5th August 2015 – Allen Atkins
Allen began his demonstration by explaining that some woodturning purists don’t like colouring wood – and then telling us that if we didn’t like colouring it was just tough because he was going to be doing it anyway 🙂
It’s a contrary subject because many people don’t want to use wood with good figuring for colouring – but to get the best out of colouring that’s exactly the wood you need.
Having got his piece of sycamore mounted up on a screw chuck, trued up and a 50mm mounting recess cut Allen showed us how to create a decent ogee shape by dividing the flat space into three, cutting the concave surface into the outer 2/3 then marking the middle of that 2/3 to replace the second line and cutting the convex surface from that line to the centre. It worked and I’m sure there are a few of us who will be giving it a try soon.
Having turned and sanded the outside of the bowl Allen finished it with two coats of sanding sealer (sealer plus 50% thinners) to make sure any stray spirit dye didn’t get absorbed into the wood on the base. Then the bowl was turned around and mounted on the recess to start work on the top.
Allen cut a nice smooth surface across the area to be dyed making sure that there was a slight gradient down towards the centre to make the bowl more friendly to the hand. As the dyes and finished make any defects stand out Allen took some time to make sure he was happy with the sanded finish before carrying on.
The lathe bed was covered with a cloth and a tray of spirit dyes. Allen suggested using the smallest possible piece of paper to apply each colour. Bigger bits of paper just absorb more dye which ends up being wasted.
First he applied a thick coat of black over much of the width. Then he sanded if from the outside in to create a gradient from dark to light. More colours were added from the centre out and each knocked well back to create a series of overlapping gradients some just a band of colour, others radiating from the centre.

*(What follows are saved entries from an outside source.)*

DFT results

- Ti6O (P-31m), +1.2% uniaxial strain along [0001]: HSE (remark: without LO-TO splitting) highest Γ-point phonon frequency 503 cm-1
- La-Ag-Cd compound La2AgCd3 (P-6m2, No. 187), lattice parameters set to La2AgIn3 values: GGA-PBEsol density of electronic states g(E) within roughly 0.2 eV on either side of the Fermi level 1.063 states/eV per atom, free-carrier plasma energy averaged over all directions 3.355 eV, free-carrier plasma energy in the ab plane 3.241 eV, bulk resistivity × MFP, directional mean 15.90 10⁻¹⁶ Ω m², ρ0λ within the basal plane 17.47 10⁻¹⁶ Ω m²
- Sr-Ir-Ga compound Sr2IrGa (R3m, No. 160): GAM density of electronic states g(E) within roughly 0.2 eV on either side of the Fermi level 0.660 states/eV per atom
- magnesium copper indium sulfide MgCu2In2S5 (Cm, No. 8): r2SCAN+D4 volume per atom 21 A^3/atom
- ordered PbZn1.5Cd0.5O3 (C2, No. 5): AM05 volume per atom 13 A^3/atom
- PtSe2Cl6 (P-1, No. 2): rVV10 compression modulus 16 GPa
- HP-clinoenstatite MgSiO3, under 8 GPa pressure: GGA-PBEsol volume per atom 10 A^3/atom; vs experiment: MgSiO3 (Pbca) at ambient pressure: volume = 10.39 Å³/atom (diffraction)
- titanium silicide Ti2Si (I4/mcm, No. 140): vdW-DF3-opt1 volume per atom 15 A^3/atom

DFT results

DFT-PBEsol gives Ag2TlBiCl6 (R3) a lattice parameter along the a axis of 7.050 angstrom, a lattice constant c of 18.92 angstrom, a mass density of 5.148 g/cm3, a mean nearest-neighbour distance of 2.703 angstrom and an average nearest-neighbor distance around Ag (CN = 6) of 2.730 angstrom.

DFT (r2SCAN) predicts that TiPtNi2 (P4/mmm) has a lattice parameter along the a axis of 3.707 angstrom, a lattice constant c of 3.692 angstrom, a mass density of 11.79 g/cm3 and a mean nearest-neighbour distance of 2.616 angstrom.

DFT (r2SCAN) gives tetragonal Zr₂Cd (I4/mmm) a lattice parameter along the a axis of 3.094 angstrom, a lattice constant c of 13.95 angstrom, a mass density of 7.333 g/cm3 and a mean nearest-neighbour distance of 3.094 angstrom.

As measured, HfS2 (P-3m1) has a = 3.635, c = 5.856 Å and a density of 6.03 g/cm³ (hexagonal, theoretical density). r2SCAN+D3(BJ) gives CdI2-type HfS₂ a lattice parameter along the a axis of 3.620 angstrom, a lattice constant c of 5.864 angstrom, a mass density of 6.054 g/cm3, a mean nearest-neighbour distance of 2.534 angstrom, a shortest S–X distance (X in the first shell) of 2.534 angstrom and a maximum first-shell bond length around sulfur of 2.534 angstrom.

DFT (r2SCAN) gives trigonal Co₂Al₂Si (P3̄m1) (-2% [0001] uniaxial strain) a lattice parameter along the a axis of 3.876 angstrom, a lattice constant c of 4.808 angstrom, a mass density of 5.307 g/cm3, a mean nearest-neighbour distance of 2.352 angstrom, a shortest Al–X distance (X in the first shell) of 2.379 angstrom and a maximum first-shell bond length around aluminum of 2.819 angstrom.

Experimentally, VNi2 (Immm) has a = 2.559, b = 3.549, c = 7.641 Å (diffraction, on the paper's own axes). DFT-PBEsol predicts that Pt2Mo-type VNi₂ has a lattice parameter along the a axis of 2.494 angstrom, a b lattice parameter of 3.523 angstrom, a lattice constant c of 7.505 angstrom, a mass density of 8.479 g/cm3 and a mean nearest-neighbour distance of 2.488 angstrom.

hybrid DFT (HSE06) gives K2CdBr4 (C2/m) a lattice parameter along the a axis of 14.39 angstrom, a b lattice parameter of 4.271 angstrom, a lattice constant c of 8.739 angstrom, a mass density of 3.633 g/cm3, a mean nearest-neighbour distance of 2.928 angstrom and a β (conventional cell) of 119.7 degrees.

DFT (r2SCAN) gives cubic V₃Ru (Fm3̄m) a lattice parameter along the a axis of 5.945 angstrom, a mass density of 8.025 g/cm3 and a mean nearest-neighbour distance of 2.574 angstrom.

DFT (r2SCAN) predicts that orthorhombic HfTi₃CN (Amm2) has a lattice parameter along the a axis of 3.141 angstrom, a b lattice parameter of 7.029 angstrom, a lattice constant c of 7.316 angstrom, a mass density of 7.157 g/cm3 and a mean nearest-neighbour distance of 2.121 angstrom.

DFT (r2SCAN) gives ScGaAu2O6 (P2/m) a lattice parameter along the a axis of 6.307 angstrom, a b lattice parameter of 3.067 angstrom, a lattice constant c of 6.463 angstrom, a mass density of 8.244 g/cm3, a mean nearest-neighbour distance of 1.985 angstrom and a β (conventional cell) of 103.1 degrees.

DFT (r2SCAN) gives trigonal ordered Mg₀.₅Zn₀.₅S (P3m1) (+2% [11̄00] uniaxial strain) a lattice parameter along the a axis of 3.961 angstrom, a lattice constant c of 6.353 angstrom, a mass density of 3.000 g/cm3, a mean nearest-neighbour distance of 2.368 angstrom, a shortest S–X distance (X in the first shell) of 2.338 angstrom and a maximum first-shell bond length around sulfur of 2.463 angstrom.

r2SCAN+D3(BJ) gives monoclinic ordered SnS₁.₅Se₀.₅ (C2/m) a lattice parameter along the a axis of 16.15 angstrom, a b lattice parameter of 3.703 angstrom, a lattice constant c of 12.45 angstrom, a mass density of 4.721 g/cm3, a mean nearest-neighbour distance of 2.581 angstrom and a β (conventional cell) of 128.8 degrees.

r2SCAN+D3(BJ) predicts that orthorhombic Sb₄Se₃ (Pnma) (1.5 GPa) has a lattice parameter along the a axis of 9.338 angstrom, a b lattice parameter of 8.345 angstrom, a lattice constant c of 10.69 angstrom, a mass density of 5.774 g/cm3, a mean nearest-neighbour distance of 2.587 angstrom and a shortest Sb–X distance (X in the first shell) of 2.560 angstrom.

DFT (r2SCAN) gives LuScIn4S8 (C2/m) a lattice parameter along the a axis of 13.56 angstrom, a b lattice parameter of 7.732 angstrom, a lattice constant c of 7.794 angstrom, a mass density of 4.639 g/cm3, a mean nearest-neighbour distance of 2.585 angstrom and a β (conventional cell) of 124.9 degrees.

DFT-PBEsol gives SrH4O2Br2 (C2/m) a lattice parameter along the a axis of 9.702 angstrom, a b lattice parameter of 9.311 angstrom, a lattice constant c of 4.516 angstrom, a mass density of 2.519 g/cm3, a mean nearest-neighbour distance of 1.440 angstrom and a β (conventional cell) of 113.6 degrees.

In experiments on BaZrO3 (cubic, Pm-3m), the density is 6.26 g/cm³ (theoretical (X-ray) density). hybrid DFT (HSE06) gives tetragonal BaZrO₃ (I4/mcm) a lattice parameter along the a axis of 5.927 angstrom, a lattice constant c of 8.386 angstrom, a mass density of 6.235 g/cm3, a mean nearest-neighbour distance of 2.261 angstrom and an average nearest-neighbor distance around Zr (CN = 6) of 2.097 angstrom.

Computed values

Crystal  Symmetry  Case  Theory  Remark  Result
CH<sub>3</sub>CHCH<sub>2</sub>(a) → CH<sub>3</sub>CHCH(a) + H(a) on the Ru(10-15) facet  -  -  rev-vdW-DF2  this method missed its lab check  activation barrier from the adsorbed reactant 0.52 eV; energy of the transition state relative to the gas-phase reactant -1.28 eV
wurtzite AlN with Y on 16.7% of the cation sites  -  (0001) film at +3% biaxial strain, one quasi-random Al40Y8N48 cell, uniform polarization reversal through the layered hexagonal structure  LDA  -  spontaneous polarization (half the charge switched along c) 103.5 μC/cm²
Cu<sub>2</sub>O(100) model of the Cu native oxide, with 5.6 bridging OH sites per nm²  -  reaction O-H* + HfCl4 → O-HfCl3* + HCl at a full inhibitor layer of 3-hexyne (bound by hexyne + H* → C6H11*; 2.8 per nm²), less one molecule per cell,, lateral cell area: 1.43 nm²  optB88-vdW//r2SCAN+rVV10  not checked against measurements; other bonds change too  reaction energy (from the separated reactants to the adsorbed products) -1.18 eV; reaction energy (from the separated reactants to the separated products) -1.02 eV
ZrO<sub>2</sub> (polar orthorhombic, No. 29) doped with Ga and Nb on 3.12% and 3.12% of the cation sites respectively  -  fully relaxed Zr<sub>30</sub>GaNbO<sub>64</sub> supercell, one special quasi-random structure  HSE06  not checked against measurements  lattice constant a 5.273 Å; lattice constant b 5.045 Å; lattice constant c 5.073 Å
amorphous InGaZnO4  -  O atom (bonded to 2 In and 1 Ga; to 2 In and 2 Ga without the defect; 3.27 Å from the defect) at an O vacancy (charge +2; the missing O was bonded to 1 Ga and 3 Zn; nearest metals Zn at 2.1 Å, Zn at 2.6 Å, Zn at 2.7 Å, Ga at 2.9 Å and In at 3.5 Å)  LAK on r2SCAN geometries  such values missed their lab check; a learned potential made the glass  quadrupole coupling C_Q of ¹⁷O 4.15 MHz
an extra Mo atom in porous organosilicate glass (SiCOH) with two methyl groups to three Si  -  charge 0, mean over cells  r2SCAN  the glass is a bond-switching model  Bader charge of Mo (at the start of migration) 1.00 e; net spin moment (at the start of migration) 4 μB; distance from Mo to its nearest atom (at the start of migration) 1.72 Å; strain energy of the glass (at the start of migration) 5.08 eV
amorphous SiBCN with 8 at.% H (Si<sub>28</sub>B<sub>24</sub>N<sub>54</sub>C<sub>8</sub>H<sub>10</sub> model)  -  reaction Si-N + NH3 → Si-NH2 + H-N of one molecule with one Si-N bond, one typical site, r(Si–N) = 1.67 Å, CN of attacked Si = 3 N + 1 C, CN of leaving N = 3 Si, θ(Si–N–Si) = 124°, 140° from the reacting bond  r2SCAN+rVV10  the glass is a bond-switching model; this glass's gap and easiest reactions may be those of defects  calculated gap of the cell at Γ (before the molecule comes) 2.25 eV; calculated gap of the cell at Γ (with the molecule beside it, before it reacts) 2.34 eV
dissociation of an isolated IrH(PF<sub>3</sub>)<sub>2</sub> molecule into Ir(PF<sub>3</sub>)<sub>2</sub> and H⁻ upon capture of a free electron  -  -  B2GP-PLYP-D3(BJ)//ωB97X-D3(BJ)  not checked against measurements  thermochemical threshold energy at 0 K 2.62 eV
ferroelectric orthorhombic HfO<sub>2</sub>  -  interstitial silicon (Si<sub>i</sub>), minimum-energy geometry along the jump path  r2SCAN  a rival form or path lies close; not checked against measurements  lowest principal value of the elastic dipole (positive if it expands the crystal) (charge 0) 5.5 eV; middle principal value of the elastic dipole (positive if it expands the crystal) (charge 0) 20.3 eV; highest principal value of the elastic dipole (positive if it expands the crystal) (charge 0) 28.5 eV
B2 NiAl  Pm-3m  Zn on Al's site  PBEsol  not checked against measurements  change in formation energy at a hydrostatic volume change of -1.5% -8 meV; change in formation energy at a hydrostatic volume change of +1.5% 7 meV; change in formation energy at -2% biaxial strain in the (001) plane -23 meV; change in formation energy at +2% biaxial strain in the (001) plane -8 meV; change in formation energy at -1% strain under uniaxial stress along [100] -2 meV; change in formation energy at +1% strain under uniaxial stress along [100] 0 meV
isolated system of one neutral fluorine atom and one neutral calcium atom  -  spin treatment: unrestricted, state: lowest found  scalar-relativistic r2SCAN  -  expectation value of S² (0.125 Å apart) 0.75; expectation value of S² (0.15 Å apart) 0.75; expectation value of S² (0.2 Å apart) 0.75; expectation value of S² (0.25 Å apart) 0.75; expectation value of S² (0.3 Å apart) 0.76; expectation value of S² (0.35 Å apart) 0.76
gas-phase ion-pair formation e⁻ + MgCl(NEt2) → Mg(NEt2)⁺ (rearranged) + Cl⁻ + e⁻  -  -  r2SCAN-D4//ωB97X-D3(BJ)  not checked against measurements  thermochemical threshold energy at 0 K 7.90 eV
AuAl2  Fm-3m  interstitial H, most stable site, H next to 1 Au and 2 Al  r2SCAN  -  shortest H-Au distance 1.77 Å; shortest H-Al distance 1.80 Å; distance of H from the nearest ideal Al site 1.62 Å
the reaction BCl3* → BCl2* + Cl* on Mo(321) precovered with 23.4 B per nm²  -  1.11 nm² cell  RPBE//rev-vdW-DF2  the layer has a lower arrangement that the search missed; the saddle has no imaginary mode on a rigid slab; the surface itself rearranges; counts from the reactant's rearranged layer  energy of the transition state relative to the gas-phase reactant 0.26 eV
the reactant complex of the gas-phase protolysis WH2Cp2 + HCOOH → WH(HCOO)Cp2 + H2  -  singlet  PBE0-D3(BJ)//ωB97X-D3(BJ)  not checked against measurements  enthalpy at 298 K relative to the separated reactants -42.1 kJ/mol
CuBi  Pmma, orthorhombic  geometry optimized at the r²SCAN level, axis convention b < a < c  HSE06  without dispersion, so weakly bound layers or chains may lie too far apart  product ρλ of resistivity and mean free path (constant mean free path, along a) 12.0 ×10⁻¹⁶ Ω m²; product ρλ of resistivity and mean free path (constant mean free path, along b) 15.9 ×10⁻¹⁶ Ω m²; product ρλ of resistivity and mean free path (constant mean free path, along c) 96.1 ×10⁻¹⁶ Ω m²; product ρλ of resistivity and mean free path (constant mean free path, from the conductivity's mean over directions) 19.2 ×10⁻¹⁶ Ω m²
a-SiO<sub>2</sub> with a surface OH coverage of 4.1 per nm²  -  reaction O-[C8H11O2Si]* + Hf(NMe2)4 → O-Hf(NMe2)3* + [C8H11O2Si]NMe2 (Hf(NMe2)4 = tetrakis(dimethylamido)hafnium) at a full inhibitor layer of trimethoxy(phenyl)silane (bound by SiPh(OMe)3 + H* → SiC8H11O2* + CH4O; 2.1 per nm²), 1.45 nm² supercell, gas pressure 10 Pa  transition-state theory on optB88-vdW//r2SCAN+rVV10  not checked against measurements; one patch of a glass that a learned potential made; the slab has a lower form; with estimated vibrations  log10 of the net rate per site in s⁻¹, ignoring competing reactions (150 °C) -13.4; log10 of the net rate per site in s⁻¹, ignoring competing reactions (250 °C) -12.1; log10 of the net rate per site in s⁻¹, ignoring competing reactions (350 °C) -11.3
copper (111) (clean starting surface, added hydrogen coverage 18.2 nm⁻²)  -  recoil ejection of H from the surface, T = 0 K, cell area A = 0.66 nm², outward recoil ⊥ surface, outermost H bound to 3 substrate Cu atoms  r2SCAN  -  mean length of its H-Cu bonds to the surface (before the kick) 1.69 Å; Bader charge of the kicked H (before the kick) -0.23 e; mean Bader charge of the Cu bonded to it (before the kick) 0.25 e
clean TiN(100)  -  reaction triazole → C2H3N3* (with its ring open; triazole = 1,2,4-triazole), lateral cell area: 1.16 nm²  r2SCAN+rVV10  not checked against measurements  reaction energy (from the separated reactants to the adsorbed products) -2.09 eV
the gas-phase dissociation SH(NMe2) → SH + NMe2  -  -  ωB97M-V//ωB97X-D3(BJ)  not checked against measurements  bond dissociation energy at 0 K 2.54 eV
amorphous Si3N4 with 4.3 NH2 and 4.3 NH per nm²  -  inhibitor layer of pinacolborane (bound by HBpin + H* → BC6H12O2* + H2), 1.16 nm² cell  optB88-vdW//r2SCAN+rVV10  r2SCAN+rVV10 missed its lab check on layers' densities and losses; one patch of a glass that a learned potential made; the slab has a lower form  saturation coverage (until sites run out or further molecules gain over 0.5 eV less than the first) 2.6 molecules per nm²
antipolar orthorhombic (Pbca) Hf0.5Zr0.5O2 with Sn on 6.25% of the cation sites  -  stress-free, one quasi-random Hf15Zr15Sn2O64 cell  HSE06 on r2SCAN+rVV10 geometries  not checked against measurements  energy relative to the polar Pca21 phase -7.8 meV per formula unit
fragmentation of the cyclic adsorbate C(CH<sub>2</sub>CH<sub>3</sub>)(SiCl)CHCHCHCH into ethyl-Cp and SiCl adspecies on the silicon-terminated (111) facet of CoSi<sub>2</sub>  -  -  optB88-vdW//rev-vdW-DF2  the same calculation in rev-vdW-DF2 missed its lab check  activation barrier from the adsorbed reactant 0.87 eV
the gas-phase reaction S(NMe2) → S + NMe2  -  -  ωB97M-V//PBE0-D3(BJ)  not checked against measurements  bond dissociation enthalpy at 298 K 321.0 kJ/mol; Gibbs energy of reaction at 298 K and 1 bar 281 kJ/mol; Gibbs energy of reaction at 500 K and 1 bar 254 kJ/mol; Gibbs energy of reaction at 700 K and 1 bar 226 kJ/mol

A little pump bottle (a FryLite bottle) was used to apply a little meths to help to blend the colours. Throughout Allen was trying to avoid hard edges and aiming at a gentle blending of colours. To tidy the edge he uses a black permanent marker, holding it on the surface as he rotates the bowl by hand. He admitted that the whole process is something of a lottery with plenty of rejects. He suggested that beginners might leave the bowl a little thick so that they could cut the surface back to have a second go if the first was unsatisfactory.
Once he’s happy with the colour Allen leaves the bowl to dry thoroughly before applying laquer over it. He then applys four coats of acrylic lacquer at 15 minute intervals so the coats merge together and waits a further 24 hours before burnishing the surface.
Once the rim surface is finished he starts hollowing the middle. First he cuts a groove with a parting tool to give bevel support to his bowl gouge and make sure it doesn’t skid back and ruin all of that careful colouring and finishing.
Allen admitted to having recently gone through the bottom of a bowl and so made a point of checking his depth over and over to make absolutely sure it didn’t happen again – always a good idea!
All went well until Allen bought out a bowl with the rim lacquered and finished to demonstrate cutting the bowl in the centre. An afternoon in a plastic bag in a hot car seemed to have softened the lacquer causing it to get damaged against the paper wrapping as well as liting it off the surface slightly, possibly due to moisture in the wood pushing it off. Whatever the cause it ruined the finish and also made the laquer chip horribly when he came to sand the inside of the bowl.